Tuesday, November 08, 2005

Torture cover-up

President Bush, in Pananma, November 7, 2005: ``Anything we do to that end in this effort, any activity we conduct, is within the law,....We do not torture. And therefore we're working with Congress to make sure that as we go forward, we make it possible, more possible to do our job.''

Headline, Washington Post, November 5, 2005: ''Cheney Seeks CIA Exemption to Torture Ban'':

Vice President Dick Cheney made an unusual personal appeal to Republican senators this week to allow CIA exemptions to a proposed ban on the torture of terror suspects in U.S. custody, according to participants in a closed-door session....
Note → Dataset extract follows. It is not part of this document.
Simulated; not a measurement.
{"formula": "BiMgO3", "space_group": "Pnma", "property": "relaxed structure and formation energy", "method": {"name": "r²SCAN", "program": "dft", "known_error": "On oxides and halides in our tests, it missed measured formation enthalpies by 0.07 eV per atom and volumes by 1% on average. Its competing phases and elements may have used any of our builds. Put on one zero, their energies agreed within 0.13 meV per atom in nine of ten, but about one magnetic run in fifty ended in another state."}, "notes": ["The values with spin–orbit coupling rest on a further run, with no atom moved. All the others leave it out. In our tests on four compounds of Pb, formation energies lay 0.12 eV per atom below measured enthalpies on average without the coupling, and 0.03 below with it.", "The hull is built from a list of measured and predicted phases of these elements, in the same method. Most of those were relaxed by a learned potential and then loosely by DFT, which in a few left the potential's cell as it was.", "Without spin–orbit coupling, which lowers free atoms of Tl, Pb, Bi and Po, the cohesive energy is too high.", "A label such as O1 counts that element's sites, in the structure's order.", "The formation energy is relative to rhombohedral Bi, hcp Mg and O₂ molecules."], "caution": "Some of these results are doubtful; see the notes after them.", "structure": {"cell": {"a": 5.641, "b": 7.894, "c": 5.34}, "sites": [["Bi", "4c", 0.0555, 0.25, 0.4777], ["Mg", "4a", 0, 0, 0], ["O", "4c", 0.4328, 0.25, 0.6412], ["O", "8d", 0.1881, 0.5689, 0.6846]], "relaxed_in": "r²SCAN", "before_relaxation": {"source": "a calculated one from the Open Quantum Materials Database", "space_group": "Pnma", "cell": {"a": 5.67, "b": 7.811, "c": 5.348}, "sites": [["Bi", "4c", 0.059, 0.25, 0.4796], ["Mg", "4a", 0, 0, 0], ["O", "4c", 0.4373, 0.25, 0.6353], ["O", "8d", 0.1884, 0.5649, 0.6843]]}}, "values": {"formation_energy_eV_per_atom": -1.767, "energy_above_hull_meV_per_atom": 86, "cohesive_energy_eV_per_atom": 4.27, "band_gap_eV": 0.0, "states_at_fermi_level_per_eV_per_atom": 0.24, "unenhanced_sommerfeld_coefficient_mJ_per_K2_per_mol_of_atoms": 0.58, "density_g_per_cm3": 7.86, "volume_Å3_per_atom": 11.89, "magnetic_order": "none", "formation_energy_with_spin_orbit_eV_per_atom": -1.673, "band_gap_with_spin_orbit_eV": 0.0, "states_at_fermi_level_with_spin_orbit_per_eV_per_atom": 0.24, "dimensions_of_bonding": 3, "is_polar": false, "nearest_neighbours_Å": {"Mg–O": 2.06, "Bi–O": 2.15}, "neighbours": {"Bi": "8 O at 2.15 to 2.85 Å [1 more O at 3.38 Å]", "Mg": "6 O (2 at 2.06, 2 at 2.09 and 2 at 2.15 Å) [MgO₆ octahedron, angles 86 to 94°]", "O1": "2 Mg at 2.15 Å and 2 Bi at 2.15 and 2.30 Å", "O2": "2 Mg at 2.06 and 2.09 Å and 3 Bi (1 at 2.16, 1 at 2.57 and 1 at 2.85 Å)"}, "shortest_distances_of_other_pairs_Å": {"Bi–Mg": 3.19, "Bi–Bi": 3.72, "Mg–Mg": 3.88}, "lowest_mixture_of_other_formulas": [{"formula": "Bi2Mg4O9", "space_group": "P-3c1", "share_of_atoms": 0.5, "formation_energy_eV_per_atom": -2.036, "structure_is_from": "Alexandria"}, {"formula": "Bi4O7", "space_group": "P-1", "share_of_atoms": 0.367, "formation_energy_eV_per_atom": -1.197, "structure_is_from": "the Materials Project"}, {"formula": "MgO", "space_group": "Fm-3m", "share_of_atoms": 0.133, "formation_energy_eV_per_atom": -2.973, "structure_is_from": "the Materials Project"}], "energy_above_that_mixture_meV_per_atom": 86}, "notes_on_the_results": {"notes": ["A learned potential took the relaxation's first steps, and DFT finished it. Its relaxation looked for no distortion of lower symmetry, except any that an order of spins or orbitals brings. A separate calculation of its harmonic phonons, in the same method, gave an imaginary mode. That may mean that the crystal would distort at 0 K, but in a metal or a magnet it can also be only an error of that calculation. These values are for the structure as given.", "The states at the Fermi level are averaged over about 0.1 eV. Its bands overlap so little that this average may be what gives it most of them, so they and the Sommerfeld coefficient are only rough.", "Through its 8 O, Bi shares faces with 2 Mg, edges with 4 Bi and 4 Mg, and corners with 6 Bi and 2 Mg. Through its 6 O, Mg shares faces with 2 Bi, edges with 4 Bi, and corners with 2 Bi and 6 Mg (Mg–O–Mg 134 to 139°).", "Another structure of this formula, one built by analogy with a form of BaBiO₃, in space group R-3, lies 13 meV per atom above the crystal.", "No moments survive from a start with parallel spins.", "It has no gap, as the valence and conduction bands overlap, by at least 0.15 eV.", "With spin–orbit coupling it has no gap, as the valence and conduction bands overlap by at least 0.13 eV. Without it there is none, as they overlap by at least 0.15 eV. The two overlaps come from different k-points, so a change in them needn't all be the coupling's.", "By the formula's charges, its Bi has a partly filled s shell, so in the real crystal those ions may split into two valences and open a gap. In our tests BaBiO₃, SrBiO₃ and BiO₂ were metals with one Bi site, but had gaps in lower forms with two."]}, "run_times": {"relaxation_and_ground_state": ["The learned potential PET-MAD, first guess at the structure, which DFT may not use (20 atoms): 11 s on 4 vCPUs (Intel Xeon).", "r²SCAN single point, 3 runs (20 atoms): from 11 s (90 k-points, light settings) to 25 s (36 k-points, spin-polarised) on 4 vCPUs (AMD EPYC), summing to 54 s.", "r²SCAN single point (20 atoms, 392 k-points): 10 s on 16 vCPUs (AMD EPYC).", "r²SCAN relaxation (20 atoms, 180 k-points, 7 steps): 14 s on 16 vCPUs (AMD EPYC).", "r²SCAN single point with band energies, 4 runs (20 atoms, 200 k-points): from 9 s (bands at 7 k-points) to 24 s (bands at 555 k-points) on 16 vCPUs (AMD EPYC), summing to 64 s.", "r²SCAN single point with density of states (20 atoms, 90 k-points, 720-point k-mesh for the density of states): 13 s on 16 vCPUs (AMD EPYC).", "r²SCAN+SOC single point with density of states (20 atoms, 90 k-points, 720-point k-mesh for the density of states): 3.0 min on 16 vCPUs (AMD EPYC).", "r²SCAN+SOC single point with band energies (20 atoms, 90 k-points, bands at 14 k-points): 23 s on 16 vCPUs (AMD EPYC).", "Together these used 85 vCPU-minutes."]}}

``It was clear to me there that there was a visible audit trail from the vice president's office through the secretary of defense down to the commanders in the field,'' Lawrence Wilkerson, a former colonel who was Secretary of State Colin Powell's chief of staff during President Bush's first term, said Thursday.

Wilkerson said the view of Cheney's office was put in ``carefully couched'' terms but that to a soldier in the field it meant sometimes using interrogation techniques that ``were not in accordance with the spirit of the Geneva Conventions and the law of war.'' He said he no longer has access to the paperwork.
What else do we need to know in order to conclude that there is a major cover-up here? They say they don't torture, but they need an exemption so that they can torture??

If such an exemption were to be written into the McCain-sponsored anti-torture language recently passed by the US Senate, that provision would then do exactly the opposite of outlawing ``cruel, inhuman or degrading treatment'' by codifying an approved exception.